- [Exercise details]: Locate the string "outermost" in the records below. Copy every line where it occurs.

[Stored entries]
Relaxed structures: YVO4

The amount of H in YVO4 was varied, by putting it in place of one O atom in cells of 24 and 12 atoms. In each cell the atoms and the lattice relaxed.

H substituting for O in YVO4 (I41/a), 6.25% H, spin-polarized, relaxed in HSE06:
24
Lattice="2.5579 2.4994 5.6063 -2.4682 -2.5107 5.5708 5.0468 -5.0308 0.0459" pbc="T T T"
O 3.918 -3.23 0.902
O 1.16 -1.731 0.864
Y -0.001 -2.411 2.725
Y 5.033 -2.523 2.848
V 2.555 -0.009 2.832
O 1.824 -1.311 3.697
O 3.198 -3.794 3.759
O 5.827 -3.81 4.708
O 4.333 -1.394 4.737
O -0.67 -1.295 4.692
H 0.744 -3.826 4.791
Y 2.617 -2.486 5.628
V 0.056 -0.014 5.583
V 5.052 -0.098 5.747
O 3.871 -4.279 6.53
O 1.321 -0.714 6.483
O 1.306 -3.256 7.456
O 6.371 -3.206 7.53
O -1.163 -1.785 7.52
O 3.823 -1.72 7.524
V 5.076 -2.517 8.404
O 4.375 -3.779 9.282
O 0.887 -1.267 9.27
Y 0.103 -0.008 11.153

H substituting for O in YVO4 (I41/a), 6.25% H, spin-polarized, relaxed in PBEsol:
24
Lattice="2.5398 2.5165 5.5606 -2.47 -2.5074 5.5251 4.9996 -5.0135 0.0277" pbc="T T T"
O 3.863 -3.201 0.864
O 1.175 -1.727 0.86
Y -0.004 -2.423 2.714
Y 4.986 -2.515 2.8
V 2.532 -0.002 2.824
O 3.178 -3.766 3.731
O 1.785 -1.314 3.688
O 5.791 -3.772 4.635
O -0.698 -1.288 4.638
H 0.748 -3.756 4.721
O 4.276 -1.369 4.679
V 0.045 -0.002 5.532
Y 2.567 -2.48 5.589
V 5.008 -0.05 5.606
O 1.312 -0.71 6.449
O 3.811 -4.244 6.48
O 1.286 -3.248 7.391
O 6.321 -3.182 7.434
O -1.19 -1.764 7.436
O 3.759 -1.701 7.453
V 5.022 -2.493 8.334
O 4.293 -3.766 9.22
O 0.9 -1.259 9.23
Y 0.08 0.014 11.062

H substituting for O in YVO4 (I41/a), 6.25% H, spin-polarized, relaxed in r2SCAN:
24
Lattice="2.556 2.5074 5.6006 -2.4782 -2.5098 5.5666 5.0589 -5.0418 0.0363" pbc="T T T"
O 3.927 -3.238 0.891
O 1.166 -1.731 0.865
Y 0.001 -2.424 2.73
Y 5.04 -2.531 2.836
V 2.556 -0.012 2.83
O 1.814 -1.319 3.702
O 3.215 -3.797 3.755
O 5.845 -3.811 4.686
O 4.331 -1.387 4.721
O -0.688 -1.29 4.68
H 0.753 -3.807 4.776
Y 2.611 -2.491 5.62
V 0.049 -0.008 5.581
V 5.06 -0.081 5.72
O 3.871 -4.272 6.528
O 1.321 -0.722 6.487
O 1.302 -3.268 7.441
O 6.381 -3.219 7.504
O -1.179 -1.775 7.501
O 3.818 -1.716 7.508
V 5.08 -2.522 8.387
O 4.367 -3.79 9.276
O 0.889 -1.264 9.271
Y 0.088 0.002 11.142

H substituting for O in YVO4 (I41/a), 6.25% H, spin-polarized, relaxed in r2SCAN+D3(BJ)-ATM:
24
Lattice="2.5488 2.505 5.583 -2.4754 -2.5007 5.548 5.0512 -5.0324 0.0313" pbc="T T T"
O 3.918 -3.231 0.883
O 1.167 -1.725 0.864
Y 0.003 -2.422 2.725
Y 5.03 -2.525 2.823
V 2.55 -0.011 2.819
O 3.211 -3.789 3.741
O 1.807 -1.315 3.692
H 0.753 -3.789 4.749
O 5.836 -3.803 4.665
O 4.32 -1.38 4.699
O -0.69 -1.284 4.664
Y 2.603 -2.484 5.599
V 0.046 -0.005 5.566
V 5.048 -0.073 5.692
O 3.862 -4.256 6.507
O 1.317 -0.72 6.469
O 1.295 -3.26 7.41
O 6.369 -3.213 7.474
O -1.18 -1.762 7.473
O 3.808 -1.709 7.48
V 5.069 -2.515 8.356
O 4.355 -3.779 9.246
O 0.888 -1.26 9.246
Y 0.081 0.009 11.107

H substituting for O in YVO4 (I41/a), 12.5% H, spin-polarized, relaxed in HSE06:
12
Lattice="5.1047 -0.0416 0.1012 -0.0451 4.995 0.0146 2.6869 -2.4972 5.6032" pbc="T T T"
V 2.485 2.342 0.256
O 3.963 1.759 0.943
O 1.213 3.343 0.924
O 3.871 -0.731 1.911
O 1.377 0.864 1.898
V 2.599 0.006 2.786
Y 5.087 2.556 2.839
O 1.881 -1.258 3.655
O 3.319 1.214 3.741
O 4.48 -1.404 4.746
H 5.868 1.088 4.853
Y 2.747 -2.473 5.588

H substituting for O in YVO4 (I41/a), 12.5% H, spin-polarized, relaxed in PBEsol:
12
Lattice="5.1081 -0.1082 0.0926 -0.1113 4.9339 0.0432 2.7135 -2.4698 5.5228" pbc="T T T"
V 2.423 2.253 0.331
O 3.952 1.674 0.934
O 1.206 3.355 0.965
O 1.393 0.917 1.809
O 3.914 -0.801 1.886
V 2.599 -0.035 2.705
Y 5.063 2.435 2.841
O 1.869 -1.277 3.622
O 3.297 1.176 3.704
O 4.478 -1.38 4.662
H 5.835 1.046 4.801
Y 2.627 2.467 5.532

H substituting for O in YVO4 (I41/a), 12.5% H, spin-polarized, relaxed in r2SCAN:
12
Lattice="5.1243 -0.0676 0.0915 -0.0712 4.9849 0.0307 2.6999 -2.4879 5.578" pbc="T T T"
V 2.476 2.33 0.277
O 3.972 1.728 0.942
O 1.208 3.353 0.942
O 3.891 -0.765 1.895
O 1.385 0.88 1.869
V 2.606 -0.008 2.759
Y 5.092 2.515 2.848
O 1.876 -1.269 3.649
O 3.324 1.203 3.734
O 4.486 -1.391 4.715
H 5.877 1.089 4.831
Y 2.745 -2.466 5.555

H substituting for O in YVO4 (I41/a), 12.5% H, spin-polarized, relaxed in r2SCAN+D3(BJ)-ATM:
12
Lattice="5.1162 -0.0768 0.0886 -0.0803 4.9679 0.0341 2.6975 -2.4805 5.5553" pbc="T T T"
V 2.467 2.322 0.281
O 3.964 1.712 0.938
O 1.205 3.349 0.946
O 3.884 -0.777 1.883
O 1.381 0.883 1.859
V 2.6 -0.015 2.743
Y 5.079 2.494 2.842
O 1.87 -1.269 3.639
O 3.317 1.191 3.722
O 4.476 -1.386 4.693
H 5.866 1.084 4.808
Y 2.737 -2.461 5.53

Relaxed structures: Y3Si

The outermost plane of Y on both faces of a (010) film of Y3Si was replaced by Sc, La or Lu. The film has 24 atoms in its cell. They relaxed, at the in-plane lattice that an earlier step gave it.

A (010) film of Y3Si, about 14 Å thick, relaxed in PBEsol:
24
Lattice="6.1707 0 0 0 7.6561 0 0 0 25.5397" pbc="T T F"
Y 0.968 2.457 6.615
Y 2.118 6.285 6.615
Y 3.888 3.584 8.199
Y 5.369 7.412 8.199
Si 2.669 0.924 8.293
Si 0.416 4.752 8.293
Y 0.906 2.459 10.018
Y 2.179 6.287 10.018
Y 4.01 1.372 11.02
Y 5.246 5.2 11.02
Y 0.774 0.242 12.77
Si 5.772 2.914 12.77
Y 2.312 4.07 12.77
Si 3.484 6.742 12.77
Y 4.01 1.372 14.52
Y 5.246 5.2 14.52
Y 0.906 2.459 15.521
Y 2.179 6.287 15.521
Si 2.669 0.924 17.246
Si 0.416 4.752 17.246
Y 3.888 3.584 17.341
Y 5.369 7.412 17.341
Y 0.968 2.457 18.925
Y 2.118 6.285 18.925

A (010) film of Y3Si, about 14 Å thick, relaxed in r2SCAN:
24
Lattice="6.1707 0 0 0 7.6561 0 0 0 25.5397" pbc="T T F"
Y 0.976 2.466 6.44
Y 2.11 6.294 6.44
Y 3.896 3.594 8.06
Y 5.36 7.422 8.06
Si 2.641 0.928 8.166
Si 0.444 4.756 8.166
Y 0.933 2.481 9.937
Y 2.152 6.309 9.937
Y 4.028 1.34 10.971
Y 5.228 5.168 10.971
Y 0.785 0.235 12.77
Si 5.74 2.896 12.77
Y 2.301 4.063 12.77
Si 3.516 6.724 12.77
Y 4.028 1.34 14.569
Y 5.228 5.168 14.569
Y 0.933 2.481 15.602
Y 2.152 6.309 15.602
Si 2.641 0.928 17.374
Si 0.444 4.756 17.374
Y 3.896 3.594 17.479
Y 5.36 7.422 17.479
Y 0.976 2.466 19.1
Y 2.11 6.294 19.1

A (010) film of Y3Si, about 14 Å thick, with Sc for the outermost Y, relaxed in PBEsol:
24
Lattice="6.1707 0 0 0 7.6561 0 0 0 25.3116" pbc="T T F"
Sc 0.985 2.469 6.717
Sc 2.101 6.297 6.717
Y 3.885 3.589 8.079
Y 5.371 7.417 8.079
Si 2.651 0.913 8.154
Si 0.434 4.741 8.154
Y 0.886 2.452 9.92
Y 2.199 6.281 9.92
Y 4.002 1.376 10.901
Y 5.254 5.204 10.901
Y 0.777 0.237 12.656
Si 5.761 2.911 12.656
Y 2.308 4.065 12.656
Si 3.495 6.739 12.656
Y 4.002 1.376 14.41
Y 5.254 5.204 14.41
Y 0.886 2.452 15.392
Y 2.199 6.281 15.392
Si 2.651 0.913 17.158
Y 3.885 3.589 17.233
Si 0.434 4.741 17.158
Y 5.371 7.417 17.233
Sc 0.985 2.469 18.595
Sc 2.101 6.297 18.595

A (010) film of Y3Si, about 14 Å thick, with Sc for the outermost Y, relaxed in r2SCAN:
24
Lattice="6.1707 0 0 0 7.6561 0 0 0 25.3116" pbc="T T F"
Sc 0.994 2.475 6.541
Sc 2.092 6.303 6.541
Y 3.897 3.601 7.927
Y 5.359 7.429 7.927
Si 2.625 0.917 8.026
Si 0.46 4.745 8.026
Y 0.915 2.477 9.834
Y 2.17 6.305 9.834
Y 4.023 1.343 10.853
Y 5.233 5.171 10.853
Y 0.789 0.229 12.656
Si 5.731 2.892 12.656
Y 2.296 4.057 12.656
Si 3.525 6.72 12.656
Y 4.023 1.343 14.458
Y 5.233 5.171 14.458
Y 0.915 2.477 15.478
Y 2.17 6.305 15.478
Si 2.625 0.917 17.286
Si 0.46 4.745 17.286
Y 3.897 3.601 17.385
Y 5.359 7.429 17.385
Sc 0.994 2.475 18.77
Sc 2.092 6.303 18.77

A (010) film of Y3Si, about 14 Å thick, with La for the outermost Y, relaxed in PBEsol:
24
Lattice="6.1707 0 0 0 7.6561 0 0 0 25.3116" pbc="T T F"
La 0.91 2.447 6.335
La 2.175 6.275 6.335
Y 3.885 3.584 8.118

- [Response area]:
The outermost plane of Y on both faces of a (010) film of Y3Si was replaced by Sc, La or Lu. The film has 24 atoms in its cell. They relaxed, at the in-plane lattice that an earlier step gave it.
A (010) film of Y3Si, about 14 Å thick, with Sc for the outermost Y, relaxed in PBEsol:
A (010) film of Y3Si, about 14 Å thick, with Sc for the outermost Y, relaxed in r2SCAN:
A (010) film of Y3Si, about 14 Å thick, with La for the outermost Y, relaxed in PBEsol:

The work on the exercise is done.